[Opening Text section section]

Skip to content

Photo by Jannis Lucas on Unsplash.

Every year, American high school students take SATs, which are standardized tests intended to measure literacy, numeracy, and writing skills. There are three sections - reading, math, and writing, each with a maximum score of 800 points. These tests are extremely important for students and colleges, as they play a pivotal role in the admissions process.

Analyzing the performance of schools is important for a variety of stakeholders, including policy and education professionals, researchers, government, and even parents considering which school their children should attend.

You have been provided with a dataset called schools.csv, which is previewed below.

You have been tasked with answering three key questions about New York City (NYC) public school SAT performance.

# Re-run this cell 
import pandas as pd

# Read in the data
schools = pd.read_csv("schools.csv")


#First, we should define the result needed to be classified as a best math score
best_math = 800 * 0.8
#Once we have the best math results, we must create the best_math_schools dataframe as a subset of the original schools dataframe. We must also specify the columns that this dataframe should include.
best_math_schools = pd.DataFrame(schools[schools["average_math"] > best_math], columns = ["school_name", "average_math"])
#Since the dataframe needs to be sorted by descending order, we must ensure we sort it first before proceeding with the next steps.

[Closing Text section section]

Problem statement —
According to the text about SAT performance in New York City public schools, why are the SATs extremely important for students and colleges? Answer in one sentence.

[Opening Data provided section]

Task: estimate the r²SCAN result for a (010)-oriented surface of orthorhombic ZnMgO2 (Pmc21, No. 26) (5.6-Å-thick slab).
Answer: average nearest-neighbour interatomic distance 1.886 Å, film thickness (nucleus to nucleus) 3.732 Å and shortest nearest-neighbor distance 1.876 Å

Task: estimate the r²SCAN result for a (10-10)-oriented surface of hexagonal Ga6Au3Sr2 (P-62m, No. 189) (20.3-Å-thick slab).
Answer: average nearest-neighbour interatomic distance 2.688 Å, film thickness (nucleus to nucleus) 18.36 Å and shortest nearest-neighbor distance 2.487 Å

Q: What does r²SCAN give for a (110)-oriented surface of tetragonal La2Mg (P4/mmm, No. 123) (7.9-Å-thick slab)?
A: The average nearest-neighbour interatomic distance is 3.373 Å, the film thickness (nucleus to nucleus) is 5.549 Å and the shortest nearest-neighbor distance is 3.310 Å.

Task: estimate the r²SCAN result for a (0001)-oriented surface of trigonal AgPt8 (P-31m, No. 162) (20.4-Å-thick slab).
Answer: average nearest-neighbour interatomic distance 2.776 Å, film thickness (nucleus to nucleus) 18.25 Å and shortest nearest-neighbor distance 2.764 Å

Task: estimate the r²SCAN result for a (010)-oriented surface of orthorhombic Sn2GaAu2 (Cmc21, No. 36) (6.5-Å-thick slab).
Answer: average nearest-neighbour interatomic distance 2.710 Å, film thickness (nucleus to nucleus) 4.960 Å and shortest nearest-neighbor distance 2.600 Å

Q: What does HSE give for a (11-20)-oriented surface of trigonal SrGeTeO6 (P312, No. 149) (5.1-Å-thick slab)?
A: The average nearest-neighbour interatomic distance is 1.867 Å, the film thickness (nucleus to nucleus) is 4.315 Å and the shortest nearest-neighbor distance is 1.680 Å.

Q: What does r²SCAN give for a (100)-oriented surface of tetragonal NbZrHf2N4 (I-4m2, No. 119) (4.5-Å-thick slab)?
A: The average nearest-neighbour interatomic distance is 2.184 Å, the film thickness (nucleus to nucleus) is 2.742 Å and the shortest nearest-neighbor distance is 2.128 Å.

Q: What does r²SCAN give for a (001)-oriented surface of triclinic InCu4Pd7 (P-1, No. 2) (6.6-Å-thick slab)?
A: The average nearest-neighbour interatomic distance is 2.643 Å, the film thickness (nucleus to nucleus) is 4.581 Å and the shortest nearest-neighbor distance is 2.626 Å.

Simulation summary

GAM gives RbAgS in P63/mmc a formation energy from the elements of -0.54 eV/atom. LDA+SOC predicts that cubic silver astatide in F-43m has a formation energy from the elements of 0.08 eV/atom. HSE06 predicts that tetragonal intermetallic Nb2Pt in P4/nmm has a formation energy from the elements of -0.48 eV/atom. PBEsol predicts that cubic K2TiNbO6 (potassium titanium niobium oxide) in Fm-3m has a formation energy from the elements of -2.50 eV/atom.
non-crystalline In–Ga–Zn oxide with [In]:[Ga]:[Zn] = 2:1:2, Ga atom (bonded to 4 O at 1.80 to 1.88 Å), quenched, defect-free, sample ID 4 by r2SCAN (remark: such values missed their lab check; a learned potential made the glass) -> ⁷¹Ga quadrupolar coupling constant C_Q -14.9 MHz, quadrupole asymmetry parameter η 0.71
CH2C(C)CCCH on Ru(10-15) by optB88-vdW//rev-vdW-DF2 (remark: the same calculation in rev-vdW-DF2 missed its lab check) -> formation energy (reference species: CH4(g), H2(g)) 6.07 eV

[Closing Data provided section]

Exercise solution —
The SATs are extremely important for students and colleges because they play a pivotal role in the admissions process.